23 July 2011

I Am Sine

It has to be numerical. Everything has to be numerical.

Numbers can encourage feelings when attached to a meaning. You've just won 3,000 dollars. Nice, right? Change that number to 4,000,000. I bet you would be even happier still.

Change up the meaning a little. You've just been handed your electricity bill. The only thoughts you can think are along the lines of "dear god, I probably should stop running the heater when I can snuggle up with a blanket." Then you open the bill. Two hundred and nine dollars and fifty seven cents. The national average is about $95.66.

But the numbers stay the same. $209.57 No matter what way you write them, they are the same.

I keep the numerical value of physical pain. Ten counts for the Thanksgiving incident, nine in total for the Boy who Found Me, and two for Doctor Yellow Shirt, whose name is neither important nor worth the time to remember.

My best friend is a girl I grew up with since we were about 5. I used to be able to stay away from her when times got rough, but after a while, she and I needed each other. I miss her terribly sometimes, or rather, I miss the way she used to be. I like her the way she is now. I just hate that she makes me count.

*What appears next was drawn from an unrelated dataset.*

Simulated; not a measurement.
{"formula": "Zr4Fe", "space_group": "I4/m", "property": "magnetic ground state among collinear orders", "method": {"name": "r²SCAN", "program": "dft", "known_error": "On metals of V to Ni other than oxides and halides in our tests, it told rightly whether a magnet has a net moment or is an antiferromagnet in 82 of 96, made strong magnets' net moments 14% too large on average, and gave moments to 13 of 22 that have no magnetic order. Its competing phases and elements may have used any of our builds. Put on one zero, their energies agreed within 0.13 meV per atom in nine of ten, but about one magnetic run in fifty ended in another state."}, "notes": ["The moments are spins alone, and a site's is that within a sphere whose radius is about 0.4 of its atom's shortest bond.", "r²SCAN puts the magnetic metals Cr, Fe and Co too low in energy beside many of their compounds, so one that has been made can seem unstable, most of all where that element is among its competing phases.", "Plain r²SCAN's moments in the antiferromagnetic metals that we tested were about right where the measured ones are large, but 1 to 2 μB too high where those are about 2 μB or less. Plain r²SCAN also gives moments, small or large, to many metals that have no magnetic order."], "caution": "Some of these results are doubtful; see the notes after them.", "structure": {"cell": {"a": 7.883, "c": 3.303}, "sites": [["Zr", "8h", 0.2292, 0.4178, 0], ["Fe", "2a", 0, 0, 0]], "relaxed_in": "r²SCAN", "starting_structure": "a calculated one from the Alexandria database"}, "values": {"magnetic_order": "antiferromagnetic", "kind_of_order_is_decided_in_this_method": true, "net_moment_μB_per_formula_unit": 0.0, "site_moments_μB": {"Zr": [0.14, -0.14], "Fe": [1.65, -1.65]}, "list_of_orders": [{"order": "the ground state's order (spins opposed in none of the Fe–Fe pairs at 3.30 Å and all at 5.81 Å)", "energy_meV_per_magnetic_atom": -31}, {"order": "spins opposed in none of the Fe–Fe pairs at 3.30 Å and half at 5.81 Å", "energy_meV_per_magnetic_atom": -12.6}, {"order": "parallel spins on Fe", "energy_meV_per_magnetic_atom": 0}, {"order": "spins opposed in half of the Fe–Fe pairs at 3.30 Å and 3/4 at 5.81 Å", "energy_meV_per_magnetic_atom": 24}, {"order": "spins opposed in all of the Fe–Fe pairs at 3.30 Å and half at 5.81 Å", "energy_meV_per_magnetic_atom": 50}]}, "ground_state": {"method": "r²SCAN", "program": "dft", "energy_above_hull_meV_per_atom": 85}, "notes_on_the_results": {"notes": ["By their coarse meshes of k-points, the list's energies can be several meV off.", "Spins are parallel out to 3.30 Å, and opposed in all of the Fe–Fe pairs at 5.81 Å and in none at 6.61 Å. The spins form alternating (100) layers, 3.9 Å apart.", "This is the lowest state found from 11 collinear starts. The list's distances and energies, per Fe, are from rougher runs with fewer k-points, on the structure relaxed from parallel spins. With the full k-points, and relaxed only where that promised a gain, this state lies 32 meV per Fe below parallel spins. Relaxing this order promised next to no gain, so its structure is the one to which the parallel start relaxed. The list leaves out further states, from +40 up."]}}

I count the numerical value of everything of hers. It is all kept on a record in the back of my mind. Her eyes are a perfect ten. She doesn't use them because she finds it cruel to intentionally draw people in simply because she used her eyes. She says its not fair that people can be drawn to her, and that she is aware as to why they come for her. She tells me sometimes that if people are to be drawn to her, she wants them to come on their own, not because she used some trick of showing them her soul behind the eyes.

I never understood. But I let her tell me stories of it, so she could believe what she wanted about her eyes.

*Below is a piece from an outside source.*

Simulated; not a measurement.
{"formula": "MnNi2Pt3", "space_group": "Cmmm", "property": "plasma frequency and Fermi velocity", "method": {"name": "r²SCAN", "program": "The DFT code and BoltzTraP2 26.3.1", "known_error": "In our tests on 28 metals, its plasma frequencies missed the measured ones by 13% in the median and were mostly too high, most of all in the magnets Fe and FeSn, at 1.7 and 2.6 times the measured."}, "notes": ["BoltzTraP2 interpolated the bands from 1930 irreducible k-points. The sums over the Fermi surface are at 300 K, without spin–orbit coupling. The plasma frequency is Drude's, unscreened. All electrons are taken to have one mean free path λ, which isn't calculated. Correlations that make electrons heavier are left out.", "These are the figures of the magnetic order that is given, and can change much with that order.", "The remaining notes are on the crystal's structure and ground state.", "A non-collinear magnetic order, of which none was calculated, may be lower.", "r²SCAN can give a metal moments that are too large, or that the real one lacks, and can choose the wrong order."], "caution": "The crystal's structure or ground state is in some doubt; see the notes after the results.", "values": {"plasma_frequency_eV": 4.25, "rms_fermi_velocity_1e5_m_per_s": 3.62, "resistivity_times_mean_free_path_1e-16_ohm_m2": 12.7, "lowest_plasma_frequency_eV": 3.58, "highest_plasma_frequency_eV": 4.73, "resistivity_times_mean_free_path_along_best_axis_1e-16_ohm_m2": 10.4, "resistivity_times_mean_free_path_along_worst_axis_1e-16_ohm_m2": 18.2, "spin_polarisation_of_current_percent": 57}, "structure": {"cell": {"a": 3.873, "b": 11.626, "c": 7.277}, "sites": [["Mn", "4i", 0, 0.337, 0], ["Ni", "2a", 0, 0, 0], ["Ni", "2d", 0, 0, 0.5], ["Ni", "4j", 0, 0.3319, 0.5], ["Pt", "4l", 0, 0.5, 0.2558], ["Pt", "8n", 0, 0.1656, 0.2562]], "relaxed_in": "r²SCAN", "starting_structure": "a calculated one from the Alexandria database"}, "ground_state": {"method": "r²SCAN", "program": "dft", "energy_above_hull_meV_per_atom": 25, "magnetic_order": "ferrimagnetic"}, "notes_on_the_results": {"notes": ["The plasma frequency is 4.73 eV along a, 4.36 along b and 3.58 along c, with a root mean square of 4.25.", "The resistivity times λ is 10.4 × 10⁻¹⁶ Ω m² along a, 11.8 along b and 18.2 along c, with a harmonic mean of 12.7.", "The mean plasma frequency is 3.77 eV for the majority spin and 1.96 eV for the minority spin, which add in squares. In these sums the two spins have 0.19 and 0.53 states per eV and atom, with root-mean-square velocities of 6.30 and 1.94 × 10⁵ m/s. With one relaxation time, the current's spin polarisation is 57%, in favour of the majority spin.", "The remaining notes are on the crystal's structure and ground state.", "In its magnetic order, a distortion shifts atoms by up to 0.02 Å, which is averaged out in the structure that is given."]}, "run_times": {"this_property": ["r²SCAN single point with band energies, 27 runs (24 atoms, 324 k-points, spin-polarised): from 61 s (bands at 54 k-points) to 3.8 min (bands at 160 k-points) on 16 vCPUs, summing to 53 min.", "BoltzTraP2, band interpolation and Boltzmann transport, 5 runs (24 atoms, 34 bands): from 11 s (54 irreducible k-points) to 61 s (1,930 irreducible k-points) on 4 vCPUs (AMD EPYC), summing to 2.2 min.", "Together these used 14 vCPU-hours."]}}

I have never seen them, so I couldn't tell her whether or not she was right. I can't even look into my own eyes.

Somehow, everything in my head is her. I suppose it does me better than it does for her. If she were constantly thinking about herself, she wouldn't have half the friends around her that she does. I guess I simply absorbed her selfishness and turned it into a devotion to her. I can't explain why. In a way, I put all my eggs in one basket.

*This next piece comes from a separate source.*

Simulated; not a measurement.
{"formula": "Li2GeO3", "space_group": "Cmc2_1", "property": "the elastic constants, and the bulk, shear and Young's moduli", "method": {"name": "small strains, starting from the crystal as relaxed in vdW-DF3-opt2", "program": "VASP 6.6.1", "run_in": "vdW-DF3-opt2", "as_run": ["VASP strained the relaxed crystal, in vdW-DF3-opt2."], "in_general": "The cell is strained slightly along each independent direction, its atoms are relaxed, and the elastic constants are read from the stresses, in the ground state's own method and magnetic order. The moduli are Hill's means for a dense polycrystal at 0 K. They say how a perfect crystal gives at first, and nothing of when it yields or breaks. Our DFT code, VASP or ABINIT gives the forces and stresses, and our own scripts fit the constants to them. Outside our DFT code they also relax the atoms, and they correct VASP's stress for its cutoff."}, "notes": ["VASP strained the relaxed crystal, in vdW-DF3-opt2."], "values": {"bulk_modulus_in_GPa": 73, "shear_modulus_in_GPa": 42, "Young's_modulus_in_GPa": 107}, "structure": {"cell": {"a": 9.605, "b": 5.461, "c": 4.882}, "sites": [["Li", "8b", 0.1749, 0.1588, 0], ["Ge", "4a", 0, 0.3203, 0.4911], ["O", "4a", 0, 0.3623, 0.8644], ["O", "8b", 0.1543, 0.1807, 0.3962]], "relaxed_in": "vdW-DF3-opt2", "starting_structure": "a measured one from the Crystallography Open Database"}, "notes_on_the_results": {"notes": ["Elastic constants in GPa (atoms relaxed under strains of about 1%, x along a and y in the plane of a and b): C₁₁ = 130, C₁₂ = 46.9, C₁₃ = 47.5, C₂₂ = 121, C₂₃ = 44.0, C₃₃ = 134, C₄₄ = 51.4, C₅₅ = 43.7, C₆₆ = 36.6.", "A polycrystal, by Hill's mean: bulk modulus 73.4 GPa, shear modulus 42.5 GPa, Young's modulus 107 GPa, Poisson's ratio 0.26."]}, "run_times": {"this_calculation": ["The learned potential PET-OMat, finite-difference Hessian to precondition DFT's relaxation, 7 runs (12 atoms): 10 to 12 s each on 4 vCPUs (AMD EPYC), summing to 79 s.", "VASP, vdW-DF3-opt2 relaxation in a fixed cell for the elastic constants, 7 runs (12 atoms, 144 k-points): from 1.7 min (2 steps) to 2.7 min (3 steps) on 16 vCPUs, summing to 16 min.", "Together these used 4.3 vCPU-hours."]}}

Except the eggs are actually pieces of me, what little personality I decide to hold, and the basket is her mind. I let her know I'm here, just for the taste of freedom from emotion.

Sadly, I will have to leave her one day. She is not a number to me, and like things that are more subjective, she will change in a way that will force me out. She can become a statistic, a number, just as she already has been to many other people in the world, but for me, she will never be a number. The only things that I will number are the things that she does that I can help with.

She is not a number to me. She is my other half.